The feed-forward network in Transformers expands the hidden dimension (e.g., $d_{\text{model}} \to 4 \cdot d_{\text{model}}$ ) to enhance the model’s ability to learn complex, non-linear feature interactions, then reduces it back to maintain compatibility with other layers. This design acts as a bottleneck, balancing expressiveness and efficiency, and has been empirically shown to boost performance in large-scale models.
(1) Extra Capacity: Expanding from $d_{\text{model}}$ to $4d_{\text{model}}$ allows the FFN to capture richer nonlinear transformations.
(2) Non‑linear mixing: The intermediate expansion allows the activation function (ReLU, GeLU, SwiGLU, etc.) to operate in a richer space, capturing more complex patterns.
(3) Projection back ensures compatibility: Reducing the dimension back to $d_{\text{model}}$ ensures compatibility with the subsequent layers. It ensures residual connection compatibility and uniformity across layers.

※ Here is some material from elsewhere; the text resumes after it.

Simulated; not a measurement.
{"material": "amorphous SiO₂/largely crystalline HfO₂ with an oxide layer of 75% Te and 25% Dy", "family": "dipole layers between amorphous silica and largely crystalline hafnia", "design": {"dopant": "Te", "codopant": "Dy", "share": 25}, "added_cations_1e14_per_cm2": {"Dy": 1.81, "Te": 5.44}, "method": "Learned potentials made this structure. NEP89 quenched the two films, and PET-MAD relaxed them, and then, with every mass set to 25 u, melted the middle of the stack at 5000 K, held it at 3200 K for 4.5 ps, cooled it to 1400 K in 9 ps and then to 100 K, and relaxed it. r²SCAN in our DFT code at 500 eV (PAW, Γ point, dipole correction) then relaxed it for up to 12 steps, towards 0.12 eV/Å. Atoms tagged 0 stayed where the potentials put them, and those tagged 2 moved as one body. The undoped stacks' and crystalline oxides' values were calculated beforehand in our DFT code, with the same PAW files. A threshold shift is the vacuum step of a blank, which is the same stack with a layer of HfO₂, less this stack's. The learned potential is poor for open 4f shells, so it melted Y in place of Dy, and only the DFT relaxation tells the two apart. There Dy is trivalent, with its 4f electrons held in the core, so their levels are left out of the gap.", "check_against_measurements": "This method missed its check: for six elements, differences between mean shifts were 0.32 V off, where 0.25 was allowed and predicting no change gives 0.44. That supports a large change's direction, and not its size. The other quantities are unchecked. Measured with Dy alone, in other stacks: about −0.25 V from a 1 nm cap, of which an unknown share reached the interface (Van Elshocht et al., Journal of Vacuum Science and Technology B 27, 209, 2009). No measured shift was compared for Te.", "limits": "There is no silicon channel, gate metal or fixed charge, and the layer was put at the interface by hand. The potentials have no explicit long-range electrostatics. PET-MAD's energies favour large dipoles more than r²SCAN's do, so it probably exaggerates differences between layers. The slab's free faces can set its gap. The melt's height is fixed by an assumed volume for each oxide, which the added thickness mostly repeats.", "note": "This is one small glass. Its step scatters from glass to glass by 0.6 to 1.2 V, depending on the layer, so only the mean of many is a prediction. A state's shares are as our DFT code divides it among the atoms, and another division would give other shares.", "caution": "Some of these results are doubtful; see the notes after them.", "zero_of_the_shifts": "The blank only adds HfO₂ to HfO₂, which should shift nothing, yet its vacuum step lies 0.26 ± 0.05 V from that of the stack with no layer, for an unknown cause. So the zero of these shifts is unsure by about that much, and those from the blank were mostly more negative than the measured ones.", "threshold_shift_of_all_cells_V": {"mean": -0.775, "standard_error": 0.076, "cells": 127, "mean_from_the_stack_with_no_layer": -0.503}, "r2SCAN": {"vacuum_step_hafnia_less_silica_eV": -0.837, "slab_gap_eV": 3.492, "highest_filled_state_shares": {"O": 0.95, "Si": 0.0, "Hf": 0.05, "Dy": 0.0, "Te": 0.0}, "lowest_empty_state_shares": {"O": 0.45, "Si": 0.01, "Hf": 0.04, "Dy": 0.0, "Te": 0.5}, "threshold_shift_V": -1.058, "largest_force_left_eV_per_angstrom": 0.406, "dopants": {"Dy": {"effective_coordination_number": 5.84, "oxygen_bond_angstrom": 2.281, "share_of_its_oxygens_on_Si": 0.17, "share_of_its_oxygens_on_Hf": 0.5}, "Te": {"effective_coordination_number": 3.26, "oxygen_bond_angstrom": 1.917, "share_of_its_oxygens_on_Si": 0.35, "share_of_its_oxygens_on_Hf": 0.4}}, "Si_O_Si_bridges": 44, "oxygens_on_one_Si": 8, "O_O_bonds": 0}, "structure_from_the_learned_potentials": {"cell_angstrom": [10.5, 10.5, 30.0], "elements": "O O O O Si Si O Si Si Si Si O O Si O O O O Si O O O Si O O O Si Si O Si Si Si Si O O O O Si O O O Si O Si O O O O Si O O O O O O Si Si O Si O O O O O Si O O O O Si O O Hf O O O O O O O O O O O O O O Hf O Hf O Hf O O Hf O O O O O Hf Hf O Hf O O O O O Hf O Hf Hf Hf O Hf O Hf O Hf O O O O O O Hf Hf Hf O Hf O O O Hf Hf Hf O O O O Hf Hf O O O Dy O Te Dy O O O O O Te O O O O Te Te Te Te O O O", "tags": "11100110101111110100100100100100010101110111101110000011010011101010010111211112112221122211221212112121222222211222121212121112221211212112111211111111111111111111111", "positions_angstrom": [[1.59, 4.231, 11.272], [9.492, 8.314, 14.812], [6.0, 1.021, 15.774], [1.158, 9.436, 7.392], [10.282, 9.322, 8.198], [7.481, 7.556, 11.674], [2.009, 0.179, 11.278], [3.871, 9.848, 6.706], [1.926, 4.469, 12.83], [7.702, 5.45, 6.657], [4.623, 0.0, 9.221], [6.152, 10.17, 8.608], [0.78, 5.319, 13.679], [9.544, 8.803, 13.237], [4.493, 6.838, 11.039], [7.849, 2.132, 12.646], [6.388, 6.367, 6.458], [7.377, 5.716, 16.989], [8.786, 3.986, 9.05], [4.925, 8.612, 6.536], [10.301, 4.434, 9.347], [4.45, 1.598, 9.027], [5.206, 7.167, 7.219], [10.088, 1.287, 11.433], [5.641, 7.363, 8.784], [8.546, 9.056, 5.618], [3.551, 6.942, 12.311], [4.771, 2.083, 7.514], [7.656, 3.997, 5.923], [1.278, 3.914, 9.73], [1.164, 9.407, 5.78], [3.706, 4.853, 8.114], [9.131, 0.048, 6.021], [4.912, 4.929, 9.275], [3.899, 6.18, 7.178], [7.983, 3.662, 10.453], [9.299, 10.493, 7.65], [7.906, 3.691, 12.106], [6.573, 8.045, 12.913], [4.228, 7.532, 13.677], [9.624, 7.906, 7.737], [0.772, 0.821, 10.412], [7.508, 8.631, 10.459], [8.592, 0.904, 11.916], [5.125, 10.046, 10.732], [0.422, 7.996, 5.372], [7.67, 0.637, 10.615], [6.952, 6.239, 10.846], [5.554, 6.261, 9.978], [3.931, 3.467, 7.282], [6.352, 2.299, 7.382], [4.395, 0.877, 6.471], [0.125, 0.099, 5.314], [2.744, 9.601, 5.521], [8.624, 10.13, 12.945], [2.063, 9.505, 12.422], [9.46, 7.758, 6.102], [0.17, 9.966, 9.659], [7.792, 2.586, 6.728], [8.871, 6.288, 5.881], [9.424, 4.132, 12.511], [6.888, 4.564, 12.996], [8.791, 5.087, 14.959], [8.246, 1.367, 5.739], [6.718, 9.96, 10.114], [8.867, 2.793, 7.939], [2.113, 3.057, 13.579], [2.251, 5.004, 8.813], [7.91, 5.144, 8.263], [9.938, 4.459, 13.979], [3.472, 9.816, 8.294], [1.267, 2.218, 9.629], [1.844, 2.58, 19.085], [0.635, 7.52, 19.096], [1.461, 9.482, 24.683], [3.158, 9.521, 20.697], [5.956, 3.893, 15.564], [0.895, 2.648, 17.164], [5.624, 6.048, 20.333], [6.703, 5.984, 24.686], [0.141, 6.23, 16.66], [0.751, 9.107, 17.042], [1.775, 7.732, 22.866], [9.518, 9.487, 24.633], [9.515, 5.991, 24.64], [5.72, 2.464, 20.856], [0.442, 9.356, 20.705], [5.556, 0.734, 24.254], [4.305, 4.242, 22.673], [8.147, 5.988, 23.164], [3.458, 9.583, 17.58], [4.525, 7.801, 20.529], [4.305, 0.734, 22.668], [7.031, 4.236, 22.87], [7.174, 5.917, 18.992], [7.03, 0.736, 22.87], [3.192, 5.993, 21.076], [4.261, 5.994, 24.631], [8.364, 5.933, 20.965], [5.7, 7.975, 18.443], [5.559, 4.236, 24.258], [4.519, 0.843, 20.393], [7.029, 7.736, 22.872], [4.537, 4.165, 20.489], [1.778, 0.734, 22.866], [9.558, 0.736, 22.68], [9.517, 2.486, 24.635], [6.704, 9.486, 24.686], [1.776, 4.238, 22.86], [2.893, 9.484, 23.15], [4.262, 9.487, 24.623], [10.048, 0.67, 20.621], [1.744, 9.252, 19.015], [0.313, 0.734, 24.261], [9.557, 4.238, 22.681], [5.555, 7.735, 24.258], [7.735, 9.83, 17.232], [0.313, 4.235, 24.262], [8.214, 7.694, 19.109], [0.311, 7.733, 24.264], [0.536, 4.44, 18.931], [1.46, 5.981, 24.684], [8.433, 9.421, 21.025], [1.46, 2.488, 24.677], [7.895, 2.393, 17.273], [3.144, 2.499, 21.003], [7.275, 2.441, 19.438], [2.896, 5.986, 23.153], [8.145, 9.486, 23.162], [4.263, 2.487, 24.622], [9.776, 4.267, 20.64], [6.704, 2.486, 24.682], [3.614, 1.616, 18.71], [1.07, 0.646, 19.101], [8.148, 2.486, 23.16], [9.689, 7.674, 20.582], [2.894, 2.487, 23.148], [3.102, 4.334, 19.047], [8.435, 2.607, 21.082], [9.558, 7.733, 22.68], [0.449, 2.539, 20.638], [1.819, 5.926, 19.566], [7.286, 9.599, 19.246], [4.305, 7.734, 22.67], [6.051, 0.856, 18.902], [2.411, 8.009, 11.865], [9.637, 4.234, 17.088], [5.404, 8.816, 15.638], [7.819, 0.823, 16.122], [5.022, 2.515, 17.074], [0.436, 5.94, 21.036], [9.012, 7.569, 12.29], [8.589, 0.754, 19.3], [5.875, 3.936, 18.813], [8.458, 4.256, 19.035], [4.314, 8.003, 17.117], [3.172, 7.451, 18.97], [0.561, 9.304, 13.017], [3.174, 5.475, 12.829], [5.702, 9.461, 20.595], [1.619, 2.192, 15.36], [0.652, 7.769, 15.756], [5.107, 9.226, 13.788], [6.809, 5.399, 15.007], [3.134, 9.921, 13.575], [10.346, 3.242, 15.005], [3.223, 2.87, 15.989]]}, "structure_after_r2SCAN": {"cell_angstrom": [10.5, 10.5, 30.0], "elements": "O O O O Si Si O Si Si Si Si O O Si O O O O Si O O O Si O O O Si Si O Si Si Si Si O O O O Si O O O Si O Si O O O O Si O O O O O O Si Si O Si O O O O O Si O O O O Si O O Hf O O O O O O O O O O O O O O Hf O Hf O Hf O O Hf O O O O O Hf Hf O Hf O O O O O Hf O Hf Hf Hf O Hf O Hf O Hf O O O O O O Hf Hf Hf O Hf O O O Hf Hf Hf O O O O Hf Hf O O O Dy O Te Dy O O O O O Te O O O O Te Te Te Te O O O", "tags": "11100110101111110100100100100100010101110111101110000011010011101010010111211112112221122211221212112121222222211222121212121112221211212112111211111111111111111111111", "positions_angstrom": [[1.684, 4.183, 11.257], [9.681, 8.335, 14.58], [6.543, 1.141, 15.193], [1.158, 9.436, 7.392], [10.282, 9.322, 8.198], [7.608, 7.628, 11.475], [2.115, 0.304, 11.095], [3.871, 9.848, 6.706], [1.954, 4.59, 12.795], [7.702, 5.45, 6.657], [4.655, 0.0, 9.186], [6.162, 10.21, 8.498], [0.679, 5.318, 13.512], [9.684, 8.846, 13.023], [4.573, 6.723, 11.023], [7.904, 2.128, 12.549], [6.388, 6.367, 6.458], [7.309, 5.996, 16.626], [8.786, 3.986, 9.05], [4.925, 8.612, 6.536], [10.284, 4.443, 9.408], [4.45, 1.598, 9.027], [5.206, 7.167, 7.219], [10.151, 1.38, 11.317], [5.641, 7.363, 8.784], [8.546, 9.056, 5.618], [3.631, 7.072, 12.231], [4.771, 2.083, 7.514], [7.656, 3.997, 5.923], [1.285, 3.93, 9.718], [1.164, 9.407, 5.78], [3.706, 4.853, 8.114], [9.131, 0.048, 6.021], [4.952, 4.905, 9.228], [3.899, 6.18, 7.178], [7.855, 3.593, 10.326], [9.299, 10.493, 7.65], [7.81, 3.668, 11.968], [6.698, 8.202, 12.672], [4.375, 7.738, 13.514], [9.624, 7.906, 7.737], [0.814, 0.88, 10.292], [7.646, 8.644, 10.202], [8.662, 0.943, 11.782], [5.23, 10.009, 10.65], [0.422, 7.996, 5.372], [7.742, 0.654, 10.484], [7.05, 6.266, 10.749], [5.622, 6.221, 9.938], [3.931, 3.467, 7.282], [6.352, 2.299, 7.382], [4.395, 0.877, 6.471], [0.125, 0.099, 5.314], [2.744, 9.601, 5.521], [8.74, 10.161, 12.79], [2.193, 9.621, 12.224], [9.46, 7.758, 6.102], [0.186, 9.98, 9.645], [7.792, 2.586, 6.728], [8.871, 6.288, 5.881], [9.307, 4.251, 12.245], [6.75, 4.483, 12.835], [8.743, 5.071, 14.746], [8.246, 1.367, 5.739], [6.809, 9.97, 9.964], [8.867, 2.793, 7.939], [2.38, 3.292, 13.643], [2.251, 5.004, 8.813], [7.91, 5.144, 8.263], [9.846, 4.404, 13.732], [3.472, 9.816, 8.294], [1.287, 2.264, 9.493], [2.134, 2.705, 18.766], [0.881, 7.663, 18.685], [1.694, 9.622, 24.24], [3.38, 9.658, 20.28], [5.826, 4.079, 15.442], [1.445, 2.933, 16.62], [5.848, 6.21, 19.934], [6.937, 6.124, 24.243], [0.305, 6.287, 16.352], [1.063, 9.154, 16.598], [2.009, 7.872, 22.424], [9.752, 9.627, 24.191], [9.748, 6.131, 24.198], [5.962, 2.566, 20.42], [0.677, 9.511, 20.266], [5.789, 0.874, 23.812], [4.539, 4.382, 22.23], [8.381, 6.128, 22.721], [3.716, 9.743, 17.277], [4.752, 7.953, 20.1], [4.539, 0.875, 22.225], [7.264, 4.376, 22.428], [7.376, 6.049, 18.592], [7.263, 0.876, 22.427], [3.412, 6.148, 20.632], [4.495, 6.134, 24.188], [8.602, 6.057, 20.53], [5.913, 8.154, 18.054], [5.793, 4.376, 23.815], [4.787, 0.954, 19.965], [7.263, 7.876, 22.43], [4.8, 4.312, 20.055], [2.012, 0.874, 22.423], [9.791, 0.876, 22.237], [9.751, 2.626, 24.192], [6.938, 9.626, 24.243], [2.009, 4.378, 22.418], [3.127, 9.624, 22.707], [4.496, 9.627, 24.18], [10.269, 0.806, 20.192], [1.975, 9.408, 18.592], [0.546, 0.874, 23.818], [9.79, 4.378, 22.238], [5.788, 7.875, 23.816], [8.044, 9.961, 16.812], [0.547, 4.375, 23.819], [8.451, 7.834, 18.689], [0.544, 7.873, 23.822], [0.818, 4.484, 18.525], [1.693, 6.121, 24.242], [8.674, 9.564, 20.582], [1.694, 2.628, 24.234], [8.224, 2.512, 16.856], [3.374, 2.644, 20.565], [7.517, 2.596, 18.989], [3.129, 6.126, 22.71], [8.379, 9.626, 22.719], [4.496, 2.627, 24.179], [10.011, 4.394, 20.203], [6.937, 2.626, 24.239], [3.866, 1.731, 18.323], [1.27, 0.812, 18.613], [8.381, 2.626, 22.718], [9.922, 7.811, 20.142], [3.128, 2.627, 22.705], [3.368, 4.471, 18.626], [8.666, 2.76, 20.627], [9.791, 7.873, 22.237], [0.694, 2.656, 20.274], [2.055, 6.049, 19.13], [7.533, 9.729, 18.8], [4.538, 7.874, 22.227], [6.298, 0.996, 18.41], [2.582, 8.153, 11.637], [9.978, 4.221, 16.681], [5.598, 9.094, 15.36], [8.301, 0.939, 15.714], [5.277, 2.282, 16.615], [0.667, 6.062, 20.583], [9.144, 7.63, 12.068], [8.82, 0.894, 18.872], [6.153, 4.101, 18.462], [8.722, 4.416, 18.558], [4.528, 8.17, 16.746], [3.407, 7.572, 18.526], [0.688, 9.384, 12.786], [3.084, 5.713, 12.865], [5.943, 9.621, 20.16], [1.838, 1.988, 14.995], [0.867, 7.761, 15.4], [5.261, 9.439, 13.527], [6.775, 5.489, 14.779], [3.246, 10.055, 13.366], [10.257, 3.132, 14.634], [3.608, 1.803, 15.415]]}, "notes_on_the_results": {"known_limit": "Where our DFT code holds a lanthanide's 4f shell in the core, it uses pslibrary's PAW files with an added f projector. That projector was set by agreement with VASP, so a repeat in VASP isn't wholly independent. "}, "run_times": ["melt and quench of 2 cells with the learned potential PET-MAD, 64 runs (167 atoms): 2,079 to 9,464 s each on 4 vCPUs (AMD EPYC, Intel Xeon).", "r²SCAN relaxation in our DFT code, 127 runs (167 atoms): 166 to 764 s each on 16 vCPUs (AMD EPYC, Intel Xeon).", "HSE06 single point in our DFT code, 4 runs (167 atoms): 463 to 773 s each on 16 vCPUs (AMD EPYC)."]}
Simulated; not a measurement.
{"subject": "A step of wet etching: the Si–Si bond of SiF₃–Si(SiH₃)₃, attacked in water by H₂O₂, as an oxidant, with 3 further water molecules", "context": "The cluster is a free molecule that stands for one site of silicon, with no lattice to hold it. The etchant is met in peroxide baths. Clusters and etchants are crossed systematically, so this needn't be a workable etch, and one step's rate isn't a film's etch rate.", "cluster_smiles": "F[Si:1](F)(F)[Si:2]([SiH3])([SiH3])[SiH3]", "etchant_smiles": "[OH:3][OH:4]", "numbered_atoms": "1 is the centre, 2 leaves it, and 3 or an atom like it attacks, and parts from 4. Protons on N, O, S and halogens are free to move, so the names are of the starting forms.", "total_charge": 0, "method": {"search": "A learned potential (OrbMol-v2), with a correction for the solvent that we fitted to DFT, searched at random for the complexes, intermediates and saddles, with protons passing directly or by way of the other molecules. It kept only paths on which the named etchant breaks the named bond, though a water may bind the centre too, and which leave the cluster's other bonds whole. So an attack by another of the molecules, on another bond or on a capping group may be faster. Most of that search ran on a quicker network that we taught to copy the potential, which then refined the lowest. All structures are closed shells, so no path by way of radicals, or of the solid's own electrons and holes, was searched.", "structures_and_vibrations": "B3LYP-D4 in PySCF, in a C-PCM continuum of water with SMD's radii (but at least 2 Å for metals), then converged the lowest candidates, followed each saddle downhill to both its ends by relaxations in short steps, and gave the vibrations, by differences of its forces. Its basis is def2-SVP on H to F, and def2-TZVP on heavier atoms without the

The equation and the figure below show the architecture of FFN:
$\text{FFN}(x) = W_2 \sigma(W_1 x + b_1) + b_2$
Where:
$x \in \mathbb{R}^{d_{\text{model}}}$ is the input vector.
$W_1 \in \mathbb{R}^{4d_{\text{model}} \times d_{\text{model}}}$ expands the dimension.
$\sigma$ is a non-linear activation (e.g., ReLU/GELU).
$W_2 \in \mathbb{R}^{d_{\text{model}} \times 4d_{\text{model}}}$ projects back down.